_Work to complete_: Check every line of the data below for the string "VASP", and copy the ones that hold it.

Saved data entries

——————

Relaxed structures: Sn2SSeTe2

One point defect at a time was put into Sn2SSeTe2: Te vacancy (site 1 of 2); Te vacancy (site 2 of 2); Sn-on-Te antisite (site 2 of 2). The perfect cell has 24 atoms. Its lattice was held, and the atoms relaxed.

Sn2SSeTe2 (P3m1), relaxed in LDA (CP2K):
{"group": "P3m1", "cell": {"a": 3.889, "c": 12.225}, "sites": [["S", "1a", 0, 0, 0.007], ["Se", "1b", "1/3", "2/3", 0.2489], ["Sn", "1b", "1/3", "2/3", 0.6248], ["Sn", "1c", "2/3", "1/3", 0.1225], ["Te", "1a", 0, 0, 0.4737], ["Te", "1c", "2/3", "1/3", 0.773]]}

A neutral Te vacancy (site 1 of 2) in Sn2SSeTe2 (P3m1), 24-atom cell, relaxed in PBE+D3(BJ) (VASP):
{"group": "P3m1", "cell": {"a": 7.827, "c": 12.35}, "sites": [["S", "1c", "2/3", "1/3", 0.9955], ["S", "3d", 0.1637, 0.3274, 0.9939], ["Se", "1b", "1/3", "2/3", 0.7506], ["Se", "3d", 0.3357, 0.1678, 0.7505], ["Sn", "1a", 0, 0, 0.8765], ["Sn", "1b", "1/3", "2/3", 0.3875], ["Sn", "3d", 0.3284, 0.1642, 0.371], ["Sn", "3d", 0.5003, 0.0006, 0.8796], ["Te", "1c", "2/3", "1/3", 0.5123], ["Te", "3d", 0.0188, 0.5094, 0.2231], ["Te", "3d", 0.1623, 0.3246, 0.5323]]}

A neutral Te vacancy (site 1 of 2) in Sn2SSeTe2 (P3m1), 24-atom cell, relaxed in LDA (CP2K):
{"group": "P3m1", "cell": {"a": 7.778, "c": 12.225}, "sites": [["S", "1c", "2/3", "1/3", 0.995], ["S", "3d", 0.1646, 0.3293, 0.9944], ["Se", "1b", "1/3", "2/3", 0.7524], ["Se", "3d", 0.3336, 0.1668, 0.7526], ["Sn", "1a", 0, 0, 0.8789], ["Sn", "1b", "1/3", "2/3", 0.3785], ["Sn", "3d", 0.3357, 0.1679, 0.3742], ["Sn", "3d", 0.5003, 0.0007, 0.8792], ["Te", "1c", "2/3", "1/3", 0.5163], ["Te", "3d", 0.0095, 0.5048, 0.2236], ["Te", "3d", 0.1647, 0.3293, 0.5268]]}

A neutral Te vacancy (site 2 of 2) in Sn2SSeTe2 (P3m1), 24-atom cell, relaxed in PBE+D3(BJ) (VASP):
{"group": "P3m1", "cell": {"a": 7.827, "c": 12.35}, "sites": [["S", "1a", 0, 0, 0.9911], ["S", "3d", 0.006, 0.503, 0.9897], ["Se", "1c", "2/3", "1/3", 0.7504], ["Se", "3d", 0.1634, 0.3269, 0.7449], ["Sn", "1b", "1/3", "2/3", 0.8697], ["Sn", "1c", "2/3", "1/3", 0.3723], ["Sn", "3d", 0.1676, 0.3353, 0.3794], ["Sn", "3d", 0.3332, 0.1666, 0.8763], ["Te", "1b", "1/3", "2/3", 0.2351], ["Te", "3d", 0.3287, 0.1643, 0.2268], ["Te", "3d", 0.5054, 0.0108, 0.5339]]}

A neutral Te vacancy (site 2 of 2) in Sn2SSeTe2 (P3m1), 24-atom cell, relaxed in LDA (CP2K):
{"group": "P3m1", "cell": {"a": 7.778, "c": 12.225}, "sites": [["S", "1a", 0, 0, 0.9916], ["S", "3d", 0.0049, 0.5024, 0.9909], ["Se", "1c", "2/3", "1/3", 0.7517], ["Se", "3d", 0.1642, 0.3283, 0.7479], ["Sn", "1b", "1/3", "2/3", 0.8717], ["Sn", "1c", "2/3", "1/3", 0.3741], ["Sn", "3d", 0.1694, 0.3388, 0.3756], ["Sn", "3d", 0.3332, 0.1666, 0.8767], ["Te", "1b", "1/3", "2/3", 0.2321], ["Te", "3d", 0.3304, 0.1652, 0.2282], ["Te", "3d", 0.5035, 0.007, 0.5308]]}

A neutral Sn-on-Te antisite (site 2 of 2) in Sn2SSeTe2 (P3m1), 24-atom cell, relaxed in PBE+D3(BJ) (VASP):
{"group": "P3m1", "cell": {"a": 7.827, "c": 12.35}, "sites": [["S", "1a", 0, 0, 0.9844], ["S", "3d", 0.5083, 0.0166, 0.9938], ["Se", "1c", "2/3", "1/3", 0.7443], ["Se", "3d", 0.164, 0.328, 0.7368], ["Sn", "1a", 0, 0, 0.6008], ["Sn", "1b", "1/3", "2/3", 0.8935], ["Sn", "1c", "2/3", "1/3", 0.3676], ["Sn", "3d", 0.1675, 0.3351, 0.3728], ["Sn", "3d", 0.3365, 0.1683, 0.8728], ["Te", "1b", "1/3", "2/3", 0.2286], ["Te", "3d", 0.3286, 0.1643, 0.2223], ["Te", "3d", 0.5056, 0.0112, 0.5285]]}

A neutral Sn-on-Te antisite (site 2 of 2) in Sn2SSeTe2 (P3m1), 24-atom cell, relaxed in LDA (CP2K):
{"group": "P3m1", "cell": {"a": 7.778, "c": 12.225}, "sites": [["S", "1a", 0, 0, 0.9845], ["S", "3d", 0.5078, 0.0157, 0.9932], ["Se", "1c", "2/3", "1/3", 0.7454], ["Se", "3d", 0.1635, 0.327, 0.7377], ["Sn", "1a", 0, 0, 0.6028], ["Sn", "1b", "1/3", "2/3", 0.8944], ["Sn", "1c", "2/3", "1/3", 0.3694], ["Sn", "3d", 0.1683, 0.3366, 0.3711], ["Sn", "3d", 0.3357, 0.1679, 0.8719], ["Te", "1b", "1/3", "2/3", 0.2287], ["Te", "3d", 0.3303, 0.1652, 0.2242], ["Te", "3d", 0.5045, 0.009, 0.5268]]}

——————

_Answer to this exercise_:
A neutral Te vacancy (site 1 of 2) in Sn2SSeTe2 (P3m1), 24-atom cell, relaxed in PBE+D3(BJ) (VASP):
A neutral Te vacancy (site 2 of 2) in Sn2SSeTe2 (P3m1), 24-atom cell, relaxed in PBE+D3(BJ) (VASP):
A neutral Sn-on-Te antisite (site 2 of 2) in Sn2SSeTe2 (P3m1), 24-atom cell, relaxed in PBE+D3(BJ) (VASP):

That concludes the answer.